Search code examples
machine-learningnlpclassificationbert-language-modeltext-classification

Is splitting a long document of a dataset for BERT considered bad practice?


I am fine-tuning a BERT model on a labeled dataset with many documents longer than the 512 token limit set by the tokenizer. Since truncating would lose a lot of data I would rather use, I started looking for a workaround. However I noticed that simply splitting the documents after 512 tokens (or another heuristic) and creating new entries in the dataset with the same label was never mentioned.

In this answer, someone mentioned that you would need to recombine the predictions, is that necessary when splitting the documents?

Is this generally considered bad practice or does it mess with the integrity of the results?


Solution

  • You have not mentioned if your intention is to classify, but given that you refer to an article on classification I will refer to an approach where you classify the whole text.

    The main question is - which part of the text is the most informative for your purpose - or - in other words - does it make sense to use more than the first / last split of text?

    When considering long passages of text, frequently, it is enough to consider the first (or last) 512 tokens to correctly predict the class in substantial majority of cases (say 90%). Even though you may loose some precision, you gain on speed and performance of the overall solution and you are getting rid of a nasty problem of figuring out the correct class out of a set of classifications. Why?

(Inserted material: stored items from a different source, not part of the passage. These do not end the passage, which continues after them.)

DFT results

## GaTa [Cmcm, No. 63]
PET-MAD-S 1.6 (machine-learned potential) results
remark: without LO-TO splitting
highest optical phonon frequency at Γ: 283 cm-1

## Sr2Sn [Fm-3m]
DFT-PBEsol results
remark: without LO-TO splitting
highest optical phonon frequency at Γ: 112 cm-1

## Nb2CuCS2 [P3m1], -1% biaxial strain in the (11-20) plane
DFT-PBEsol results
remark: without LO-TO splitting
highest optical phonon frequency at Γ: 657 cm-1

## InTa<sub>3</sub> [P4/mmm, No. 123]
SOGGA results
remark: without LO-TO splitting
highest optical phonon frequency at Γ: 187 cm-1

## BaO<sub>3</sub>Zn<sub>2</sub> [Immm, No. 71]
DFT-PBEsol results
remark: without LO-TO splitting
highest optical phonon frequency at Γ: 551 cm-1

## HfIr<sub>6</sub>Sc<sub>4</sub>Ti [C2/m, No. 12], (100) biaxial strain, ε = +0.5%
PET-OMat-S (machine-learned potential) results
remark: without LO-TO splitting
highest optical phonon frequency at Γ: 278 cm-1

## Mg3Y2La [P4/mmm], on the lattice of Mg3Y2Sc
DFT-PBEsol results
remark: without LO-TO splitting
highest optical phonon frequency at Γ: 249 cm-1

## S [Cmme], at 2 GPa
DFT (LDA) results
remark: without LO-TO splitting
highest optical phonon frequency at Γ: 730 cm-1
experiment: S (orthorhombic S8, Fddd) at ambient pressure: highest zone-centre phonon 470 cm⁻¹ (powder, Raman)

## Ag<sub>2</sub>Br<sub>6</sub>GeSn [R3, No. 146], -1.5% uniaxial strain parallel to [0001]
DFT-PBEsol results
remark: without LO-TO splitting
highest optical phonon frequency at Γ: 165 cm-1

## AuCo<sub>7</sub> [Fm-3m, No. 225]
DFT-PBEsol results
remark: without LO-TO splitting
highest optical phonon frequency at Γ: 293 cm-1

## C<sub>3</sub>Si<sub>2</sub>W [Imm2, No. 44], +0.75% uniaxial strain parallel to [001]
DFT (r2SCAN) results
remark: without LO-TO splitting
highest optical phonon frequency at Γ: 777 cm-1

## BaZnSi [P-6m2]
optB88-vdW results
remark: without LO-TO splitting
highest optical phonon frequency at Γ: 251 cm-1

## C<sub>4</sub>Nb<sub>3</sub>Zr<sub>3</sub> [C2, No. 5]
PET-OMAD-S (machine-learned potential) results
remark: without LO-TO splitting
highest optical phonon frequency at Γ: 665 cm-1

## CdCu<sub>6</sub>Si [P-6m2, No. 187]
DFT-PBEsol results
remark: without LO-TO splitting
highest optical phonon frequency at Γ: 257 cm-1

## CCo<sub>2</sub> [Pnnm, No. 58], ε<sub>biax</sub> = -2.25% in the (001) plane, all other strains zero
DFT (r2SCAN) results
remark: without LO-TO splitting
highest optical phonon frequency at Γ: 746 cm-1

## MgO<sub>3</sub>V [Cmcm, No. 63], ε<sub>biax</sub> = +1.6% in the (100) plane, all other strains zero
HISS results
remark: without LO-TO splitting
highest optical phonon frequency at Γ: 1020 cm-1

## Nb2AlSiGe [Imm2]
PET-OMat-S (machine-learned potential) results
remark: without LO-TO splitting
highest optical phonon frequency at Γ: 408 cm-1

## Ba<sub>4</sub>BiITe<sub>2</sub> [I4/mmm, No. 139]
DFT (r2SCAN) results
remark: without LO-TO splitting
highest optical phonon frequency at Γ: 103 cm-1

## O<sub>3</sub>Sn<sub>2</sub> [R-3, No. 148], (0001) biaxial strain, ε = +1.2%
DFT (LDA) results
remark: doubtful: it relaxed to a cell whose proportions differ from the given one's by over 8%; without LO-TO splitting
highest optical phonon frequency at Γ: 602 cm-1

## HgIn<sub>2</sub>Te<sub>2</sub> [P2<sub>1</sub>/m, No. 11]
PET-OMat-S (machine-learned potential) results
remark: without LO-TO splitting
highest optical phonon frequency at Γ: 118 cm-1

## F<sub>2</sub>InO<sub>6</sub>ScSe<sub>2</sub> [Pm, No. 6]
SevenNet-0 (machine-learned potential) results
remark: without LO-TO splitting
highest optical phonon frequency at Γ: 807 cm-1

## AlLiMoOs [F-43m, No. 216], (001) biaxial strain, ε = -2.4%
DFT-PBEsol results
remark: without LO-TO splitting
highest optical phonon frequency at Γ: 489 cm-1

## GeLi<sub>2</sub>Se<sub>3</sub> [Imm2, No. 44]
hybrid DFT (HSE06) results
remark: without LO-TO splitting
highest optical phonon frequency at Γ: 360 cm-1

## CoCuPd8 [Cmmm]
DFT (r2SCAN) results
remark: without LO-TO splitting
highest optical phonon frequency at Γ: 236 cm-1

    Consider an example of text 2100 tokens long. You split it by 512 tokens, obtaining pieces: 512, 512, 512, 512, 52 (notice the small last piece - should you even consider it?). Your target class for this text is, say, A, however you get the following predictions on the pieces: A, B, A, B, C. So you have now a headache to figure out the right method to determine the class. You can:

    • use majority voting but it is not conclusive here.
    • weight the predictions by the length of the piece. Again non conclusive.
    • check that prediction of the last piece is class C but it is barely above the threshold and class C is kinda A. So you are leaning towards A.
    • re-classify starting the split from the end. In the same order as before you get: A, B, C, A, A. So, clearly A. You also get it when you majority vote combining all of the classifications (forward and backward splits).
    • consider the confidence of the classifications, e.g. A: 80, B: 70, A: 90, B: 60, C: 55% - avg. 85% for A vs. 65% for B.
    • reconfirm the correction of labelling of the last piece manually: if it turns out to be B, then it changes all of the above.
    • then you can train an additional network to classify out of the raw classifications of pieces. Getting again into trouble of figuring out what to do with particularly long sequences or non-conclusive combinations of predictions resulting in poor confidence of the additional classification layer.

    It turns out that there is no easy way. And you will notice that text is a strange classification material exhibiting all of the above (and more) issues while typically the difference in agreement between the first piece prediction and the annotation vs. the ultimate, perfect classifier is slim at best.

    So, spare the effort and strive for simplicity, performance, and heuristic... and clip it!

    On details of the best practices you should probably refer to the article from this answer.